If there is no phase two of the trade deal, China’s economy will continue to suffer.
So this isn’t so much a trade deal as a trade truce. It doesn’t address the very real problems that prompted the trade war in the first place: rampant intellectual-property theft, state-sponsored industrial espionage, forced technology transfer, and China’s failure to live up to its 2001 World Trade Organization accession commitments to open its finance and technology sectors to foreign competition. China has made vague promises to crack down on counterfeit goods, but that is a process that has been ongoing in some form for most of this millennium.
Then again, Trump hasn’t given up much, either. September’s tariffs will be rolled back by half, but the much larger May tariffs will stay in place. New tariffs will be put on hold. If there is no phase two of the agreement, though, China’s economy will continue to suffer. Six months of tariffs were enough to bring China to the negotiating table. Another year or two could cripple its economy.
It seems possible that this truce will turn out to mark the high-water point of U.S. tariff pressure on China. Active tariffs are still substantial (most Chinese goods face a 25 percent import levy) and will remain in place until China is ready to negotiate a bigger deal. Chinese countertariffs on U.S. goods are not a credible threat.
Xi may be hoping for some relief if Trump loses the 2020 election, but a year is a long time to wait. Even worse (for China), there is no guarantee that a prospective Democratic administration would be eager to ease the pressure. Just as the Trump administration has continued to enforce (and even tightened) the previous administration’s sanctions on Russia, despite expectations of a thaw, a future Democratic president might feel pressured to out-Trump Trump on China. Unless China dramatically improves its human-rights record—a very unlikely prospect—any post-Trump Democrat would be very reluctant to be seen as a China dove.

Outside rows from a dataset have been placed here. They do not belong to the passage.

Computed values

SrAcFeO4 (I4mm), neutral Fe vacancy (VFe), 35-atom simulation cell
functional: DFT (PBEsol)
density of states within about 0.4 eV of the Fermi level: 0.311 states/eV per atom
spin polarisation near the Fermi level: -53.21 %
net spin moment of the cell: 11 μB
largest spin moment on one atom: 2.196 μB

KCuTe (P-6m2), (11-20) surface, 11.0 Å film
functional: DFT (PBEsol)
ionization potential: 3.92 eV

Nb3GeC (Cmcm)
functional: MS-B86bl
computed band gap: 0.00 eV

CaZn2Al2 (I4/mmm)
functional: HISS
density of states within about 0.2 eV of the Fermi level: 0.291 states/eV per atom

LaZn2GeN (Cmcm)
functional: optPBE-vdW
density of states within about 0.4 eV of the Fermi level: 0.182 states/eV per atom

Ni2TlSe2 (I4/mmm), neutral Se on the Tl site (SeTl), 25-atom simulation cell
functional: DFT (LDA)
density of states within about 0.4 eV of the Fermi level: 0.918 states/eV per atom

CoN2O2I (Pnma), neutral N vacancy (site 2 of 2), 48-atom cell
functional: r2SCAN+D3(BJ)
mean outward shift of the defect site's first shell of neighbours: -1.106 Å
largest shift of a host atom: 1.177 Å

PtNb2Se6 (C2/m), 2D slab, 1-layer slab
functional: HSE06+D3(BJ)
remark: doubtful
work function: 5.25 eV

AuTlSb (Pna21), Pb at the Tl position (PbTl) (site 2 of 2), 1 in every 8 substituted
functional: vdW-DF2
substitution energy: 0.32 eV

beta-BiF3(100) surface, 16.3 Å slab
functional: r2SCAN+D4
electron affinity: 2.69 eV

CsCaN3O6 (R3), K at the Cs position (KCs), 1 in every 4 substituted
functional: hybrid DFT (HSE06)
lattice constant a: 7.879 Å
lattice constant c: 9.644 Å
mean distance from the doped site to its 24 nearest neighbours: 3.590 Å
change in volume per atom: -1.656 %

L12-ordered CoPt3, Ni at the Pt position (NiPt), 1 in every 24 substituted
functional: DFT (PBEsol)
substitution energy: 0.03 eV

Pt2Cu (Cmcm), (001) surface, 3.9 Å film
functional: DFT (PBEsol)
surface energy: 2.24 J/m2

TaMnPt2(100) surface (I4/mmm), 3.9 Å slab
functional: hybrid DFT (HSE06)
spin polarisation near the Fermi level: 2.88 %
largest spin moment on one atom: 4.563 μB

Mn2Fe4Ga2C (P4/mmm)
functional: SevenNet-0 (machine-learned potential)
bulk modulus: 161 GPa

Ga6S6Te2Se (C2/m)
functional: r2SCAN+D3(BJ)
remark: doubtful: it includes the strain energy of another functional's geometry
energy of mixing from Ga2S2Te and Ga2S2Se in the R-3m structure: 12.31 meV/atom

Ti5Pd3 (P4/mmm), (110) surface, 6.1 Å film
functional: vdW-DF2
computed band gap: 0.00 eV

Ag8Al (I4/mmm)
functional: HISS
density of states within about 0.2 eV of the Fermi level: 0.223 states/eV per atom

NaSe2 (I-42d), Mg at the Na position (MgNa) (site 1 of 2), 1 in every 16 substituted
functional: DFT (r2SCAN)
remark: doubtful
substitution energy: 0.35 eV

BaRhAl6 (P4/mmm), Ga at the Al position (GaAl) (next to 5 Al), 1 in every 24 substituted
functional: hybrid DFT (HSE06)
density of states within about 0.4 eV of the Fermi level: 0.305 states/eV per atom

Sr2CrN3(001) surface (P-1), 18.1 Å slab
functional: r2SCAN+rVV10
surface energy: 1.12 J/m2

MgYPd2 (P4/mmm), (110) surface, 7.1 Å film
functional: DFT (PBEsol)
density of states within about 0.2 eV of the Fermi level: 0.532 states/eV per atom

LaCu2P2(100) surface (I4/mmm), 5.8 Å slab
functional: hybrid DFT (HSE06)
density of states within about 0.2 eV of the Fermi level: 0.395 states/eV per atom

Mo6AgSe8 (R-3)
functional: GFN1-xTB (tight binding)
density of states within about 0.4 eV of the Fermi level: 1.089 states/eV per atom

CaMnRhP2 (I-4m2), neutral O interstitial defect (O_i), 25-atom simulation cell
functional: DFT (r2SCAN)
largest shift of a host atom: 0.275 Å

Sr2RuCuO6 (I4/m), (100) surface, 5.2 Å film
functional: hybrid DFT (HSE06)
largest spin moment on one atom: 0.859 μB

CsAlH2 (Cmcm), (100) surface, 11.9 Å film
functional: DFT (r2SCAN)
ionization potential: 2.05 eV

La3FeGa3Ge2 (P31m), neutral Ga on the Ge site (GaGe), 27-atom cell, chemical potentials of the pure elements
functional: DFT (r2SCAN)
remark: doubtful: the cells may be in different spin or electronic states, so their differences needn't come from the stated change
formation energy: 0.56 eV

InGa7P6Sb2 (Pm), Te at the Sb position (TeSb) (next to 3 Ga and 1 In), 1 in every 4 substituted
functional: optPBE-vdW
remark: doubtful: it includes the strain energy of another functional's geometry
substitution energy: 0.20 eV

TaPdTe2 (P21/c)
functional: rVV10
density of states within about 0.4 eV of the Fermi level: 0.451 states/eV per atom
shear modulus (Hill average): 17.01 GPa
Young's modulus (Hill average): 45.09 GPa
Poisson's ratio (Hill average): 0.325

CuIn4AlSe8 (P-42m)
functional: AM05
computed widest gap near the Fermi level: 0.297 eV
computed gap between filled and empty levels: 0.297 eV

La2Pt3InGe4 (P-4m2), neutral La-on-Pt antisite (4-fold site), 30-atom cell, from the pure elements
functional: DFT (r2SCAN)
remark: doubtful: the cell, or its vacuum, may be too small for this result
formation energy: 2.25 eV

{"compound": "WS2", "system": "sheet, +1% biaxial strain in its plane", "method": "Stillinger-Weber (force field)", "lowest optical phonon frequency at Γ (imaginary shown as negative) [1/cm]": 276.4}
{"compound": "O2Sn2Ti5V", "space_group": "Amm2", "system": "at 3 GPa", "method": "PBEsol+DMFT", "calculated E_gap [eV]": 0.00}
{"compound": "CaO3Zn2", "space_group": "P3m1", "system": "at 12 GPa", "method": "GLLB-SC", "calculated Eg (direct) [eV]": 3.217}
{"compound": "Cu3AgO4", "space_group": "P2", "method": "MACE-MPA-0 (machine-learned potential)", "formation energy [eV atom⁻¹]": -0.59}
{"compound": "CaMoF6", "space_group": "R-3m", "method": "SevenNet-0 (machine-learned potential)", "remark": "without LO-TO splitting", "highest-frequency Γ mode without LO–TO splitting [1/cm]": 594}
{"compound": "AuCaLaSSe2", "space_group": "Cmcm", "method": "DFT-HSE06", "calculated E_gap [eV]": 1.93}
{"compound": "Cu5Rh3", "space_group": "I-4m2", "method": "PET-OMat-S (machine-learned potential)", "lowest optical phonon frequency at Γ (imaginary shown as negative) [1/cm]": 100.8}
{"compound": "KSnTe2", "space_group": "I4/mcm", "method": "optB86b-vdW", "DOS near EF (about ±0.2 eV) [states/eV per atom]": 0.319}
{"compound": "Ba3Sc2Bi4", "space_group": "C2/m", "system": "+0.75% biaxial strain in the (100) plane", "method": "DFT-r2SCAN", "effective mass of electrons [m_e]": 1.14}
{"compound": "Co2CuPt2", "space_group": "Imm2", "method": "DFT-r2SCAN", "remark": "doubtful: it includes the strain energy of another functional's geometry", "formation energy [eV atom⁻¹]": -0.02}
{"compound": "AuF6Ta", "space_group": "P42/mcm", "method": "DFT-HSE06", "remark": "without LO-TO splitting", "highest-frequency Γ mode without LO–TO splitting [1/cm]": 695}
{"compound": "NiTi2W3", "space_group": "C2", "system": "at 8 GPa", "method": "HSE12s", "DOS near EF (about ±0.2 eV) [states/eV per atom]": 0.542}
{"compound": "BiS6SbSc2", "space_group": "Cm", "method": "DFT (LDA)", "calculated E_gap [eV]": 1.22}
{"compound": "DyOSn", "space_group": "P4/nmm", "method": "PBEsol+SOC", "remark": "not the ground state", "DOS near EF (about ±0.2 eV) [states/eV per atom]": 2.100, "largest on-site spin moment [μ_B]": 4.622, "maximum magnitude of the site-projected orbital moment [μ_B]": 2.918}
{"compound": "LiNb13O33", "space_group": "C2/m", "system": "+1.5% shear strain between [100] and [010]", "method": "DFT-HSE06", "distance from oxygen to the closest atom in its first coordination shell [angstrom]": 1.747, "maximum first-shell O–neighbour separation r_max [angstrom]": 2.236}
{"compound": "Cu2HfTe3", "space_group": "C2/m", "system": "under uniaxial strain of -1.2% in the [100] direction", "method": "SevenNet-0 (machine-learned potential)", "strain energy per atom [meV atom⁻¹]": 0.505, "uniaxial tensile stress (negative in compression) [GPa]": -0.535}
{"compound": "Mn6BSi2", "space_group": "P-62m", "system": "spins alternating (0001) planes", "method": "SCAN", "DOS near EF (about ±0.2 eV) [states/eV per atom]": 0.497, "electron spin polarization in an energy window around EF [%]": 88.18, "largest on-site spin moment [μ_B]": 3.244, "energy relative to the FM-initialized state [meV per Mn atom]": 24.66}
{"compound": "β-TeO2", "space_group": "Pbca", "system": "+1.6% uniaxial strain along [001]", "method": "HSE06+D3", "maximum first-shell O–neighbour separation r_max [angstrom]": 2.124}
{"compound": "Hg2PbS6Zn3", "space_group": "P1", "method": "AM05", "calculated Eg (direct) [eV]": 1.422}
{"compound": "Cs2PbZn2S4", "space_group": "C2/m", "system": "+1.6% biaxial strain in the (001) plane", "method": "DFT-r2SCAN", "effective mass of electrons [m_e]": 0.51}
{"compound": "CsBiS2", "space_group": "R3m", "method": "GW (G₀W₀@r2SCAN)", "calculated E_gap [eV]": 2.07, "experiment": "CsBiS2 (β, CsSbS2 type, P21/c): band gap = 1.43 eV"}
{"compound": "Cu6GeSi", "space_group": "Pmm2", "system": "under uniaxial strain of -3% in the [100] direction", "method": "rSCAN", "DOS near EF (about ±0.2 eV) [states/eV per atom]": 0.264}
{"compound": "tetradymite-type Bi2SeTe2", "space_group": "R-3m", "system": "under uniaxial strain of +4.5% in the [11-20] direction", "method": "PET-MAD-S 1.6+D3(BJ) (machine-learned potential)", "strain energy per atom [meV atom⁻¹]": 8.200, "uniaxial tensile stress (negative in compression) [GPa]": 1.740}
{"compound": "cubic CaSiO3 perovskite", "space_group": "Pm-3m", "system": "-2.25% biaxial strain in the (001) plane", "method": "SevenNet-0 (machine-learned potential)", "mean atomic volume [Å³/atom]": 9.1, "experiment": "unstrained CaSiO3 (P-1): volume = 13.26 Å³/atom (diffraction)"}
{"compound": "Pt8Rh", "space_group": "I4/mmm", "method": "DFT-HSE06", "formation energy [eV atom⁻¹]": 0.00}
{"compound": "Cd2InNaS4", "space_group": "Amm2", "method": "DFT-PBEsol", "mean atomic volume [Å³/atom]": 25.5}
{"compound": "Ca2Cu4Ga3Mg", "space_group": "P-4m2", "method": "PET-OMat-S (machine-learned potential)", "remark": "without LO-TO splitting", "highest-frequency Γ mode without LO–TO splitting [1/cm]": 248}
{"compound": "Co3CuNi4", "space_group": "P4/mmm", "method": "DFT-PBEsol", "formation energy [eV atom⁻¹]": 0.01}
{"compound": "Lu2MoWN6", "space_group": "R3", "method": "PET-OMat-S (machine-learned potential)", "formation energy [eV atom⁻¹]": -1.02}
{"compound": "CdO6SnZn3", "space_group": "R3m", "system": "+2.25% shear, axes [1-100] and [0001]", "method": "WC", "strain energy per atom [meV atom⁻¹]": 0.602, "shear stress [GPa]": 0.685}
{"compound": "Al3Co4Ti2", "space_group": "P-3m1", "method": "HSEsol", "mean atomic volume [Å³/atom]": 12.7}
{"compound": "AuCo4Cu5Hf6", "space_group": "Amm2", "system": "under uniaxial strain of -0.8% in the [001] direction", "method": "DFT-r2SCAN", "calculated E_gap [eV]": 0.00}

Computed values

| Compound | Symmetry | Case | Method | Remark | ΔEf [eV] |
|---|---|---|---|---|---|
| Mg2YAg | Cmcm | neutral O interstitial, 32-atom cell, from the pure elements | DFT-PBEsol | - | -4.87 |
| ScTiSnN | P-3m1 | neutral point defect Vac_Sc, 32 atoms per supercell, pure elements as reference | hybrid DFT (HSE06) | doubtful: it includes the strain energy of another functional's geometry | 3.33 |
| YRh4CuGa2 | P4/mmm | neutral Y vacancy, 32-atom cell, from the pure elements | PET-OMat-S (machine-learned potential) | - | 3.46 |
| Fe2Ir9Rh | P4/mmm | neutral point defect Ir_Fe, 48 atoms per supercell, pure elements as reference | DFT-PBEsol | doubtful: the cell may not be fully relaxed | -0.18 |
| LaNiCu11 | P-1 | neutral point defect Vac_Cu (next to 9 Cu, 2 La and 1 Ni), 26 atoms per supercell, pure elements as reference | r2SCAN+rVV10 | - | 1.19 |
| inverse perovskite Ca3TlN | - | neutral point defect Ca_Tl, 40 atoms per supercell, pure elements as reference | rMS-RPBEl | doubtful: it includes the strain energy of another functional's geometry | 1.99 |
| La2GeMoO8 | I-4 | neutral Ge vacancy, 48-atom cell, from the pure elements | r2SCAN+rVV10 | - | 11.69 |
| Ca2InBi5 | I4/mmm | neutral point defect Ca_Bi (next to 6 Bi, 4 Ca and 2 In), 32 atoms per supercell, pure elements as reference | DFT (LDA) | doubtful: it includes the strain energy of another functional's geometry | -0.84 |
| CsCrTe2 | R-3m | neutral point defect Te_Cr, 28 atoms per supercell, pure elements as reference | PET-OMat-S (machine-learned potential) | - | 1.14 |
| TaNb15 | Cmmm | neutral point defect Ta_Nb (site 2 of 7), in the niobium-rich limit, using a cell of 32 atoms | DFT-PBEsol | doubtful: the reference from which the result counts may be unsound | 0.10 |
| Ta3Ru4Cu | Pmmm | neutral B interstitial, 32-atom cell, from the pure elements | hybrid DFT (HSE06) | doubtful: it includes the strain energy of another functional's geometry | 1.01 |
| TiAlN | I-4m2 | neutral point defect Vac_Al, 30 atoms per supercell, pure elements as reference | DFT (r2SCAN) | - | 0.82 |
| Hf4ZrS6Se4 | P3m1 | neutral Se vacancy (site 4 of 4), 45-atom cell, from the pure elements | r2SCAN+D3(BJ)-ATM | - | 3.94 |
| LaZnAl | Imm2 | neutral point defect Vac_La (site 1 of 2), 24 atoms per supercell, pure elements as reference | PET-MAD-S 1.6 (machine-learned potential) | - | 2.74 |
| Ba8AuAg3 | R-3m | neutral Ba vacancy (next to 3 Ag), 24-atom cell, from the pure elements | hybrid DFT (HSE06) | doubtful: it includes the strain energy of another functional's geometry | 1.04 |
| Ti3TaC | C2/m | neutral point defect Vac_Ta, 30 atoms per supercell, pure elements as reference | hybrid DFT (HSE06) | doubtful: it includes the strain energy of another functional's geometry | 2.86 |
| In4GaP5 | I-4 | neutral point defect H_i, 30 atoms per supercell, pure elements as reference | BEEF-vdW | doubtful: it includes the strain energy of another functional's geometry | 2.06 |
| Mg9In2Al | P4/mmm | neutral N interstitial, 48-atom cell, from the pure elements | r2SCAN+rVV10+SOC | doubtful: it includes the strain energy of another functional's geometry | -0.92 |
| OsCd2C6N6 | P-31m | neutral point defect Vac_Cd, 30 atoms per supercell, pure elements as reference | DFT (LDA) | doubtful: it includes the strain energy of another functional's geometry | 5.49 |
| TaNb6MoC4 | P3m1 | neutral point defect Nb_Mo, 48 atoms per supercell, pure elements as reference | SOGGA | doubtful: it includes the strain energy of another functional's geometry | -0.58 |
| Nb4AsP3 | Pm | neutral point defect Vac_P (site 3 of 6), 32 atoms per supercell, pure elements as reference | DFT-PBEsol | - | 4.44 |
| Zr2TiGe2 | P4/mbm | neutral point defect Vac_Ti, 30 atoms per supercell, pure elements as reference | WC | doubtful: it includes the strain energy of another functional's geometry | 2.63 |
| Cu2CdGeS2Te2 | Fmm2 | neutral S interstitial, 32-atom cell, from the pure elements | DFT-PBEsol | - | 1.03 |
| Ga6AlSn | P4/mmm | neutral point defect Ga_Sn, 32 atoms per supercell, pure elements as reference | PBEsol+D3(BJ) | doubtful: it includes the strain energy of another functional's geometry | 0.16 |
| Sc4CoPd2Zn | R-3m | neutral point defect O_i, 32 atoms per supercell, pure elements as reference | hybrid DFT (HSE06) | doubtful: it includes the strain energy of another functional's geometry | -3.41 |
| HgZnSe2 | Pmn21 | neutral point defect F_i, 32 atoms per supercell, pure elements as reference | DFT-PBEsol | - | -1.53 |
| TaNb2WC3 | R3m | neutral point defect W_Ta, 28 atoms per supercell, pure elements as reference | MS1 | doubtful: it includes the strain energy of another functional's geometry | 0.82 |
| Y3PBi2 | P-3m1 | neutral point defect P_Bi, 24 atoms per supercell, pure elements as reference | DFT (r2SCAN) | - | -1.06 |
| AgSn2TeSe3 | R-3m | neutral point defect Vac_Ag, 28 atoms per supercell, pure elements as reference | SCAN+rVV10 | doubtful: it includes the strain energy of another functional's geometry | -0.12 |
| Hf3Zr2C2N3 | I4mm | neutral point defect Vac_C (next to 5 Hf and 1 Zr), 50 atoms per supercell, pure elements as reference | DFT (r2SCAN) | - | 1.98 |
| In5AlAs2Sb4 | Pm | neutral Sb-on-In antisite (site 3 of 5), 24-atom cell, from the pure elements | PET-OMat-S (machine-learned potential) | - | 1.16 |
| Cd5ZnS2Te4 | Pm | neutral S vacancy (site 2 of 2), 24-atom cell, from the pure elements | PET-OMAD-S (machine-learned potential) | - | 2.51 |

After three years of steady escalation in the U.S.-Chinese trade war, we have reached the end of the second act. First came the rhetoric, then the pressure. Now we await only the denouement. Its basic narrative is now almost inevitable. The impeachment trial will pass, and the 2020 election will pass, but U.S. pressure will continue to be exerted firmly and consistently until China gives in. China simply can’t afford to give up the U.S. market, and it will have to amend its behavior eventually. If the “phase one” deal is any indication, “eventually” may come sooner than anyone thinks.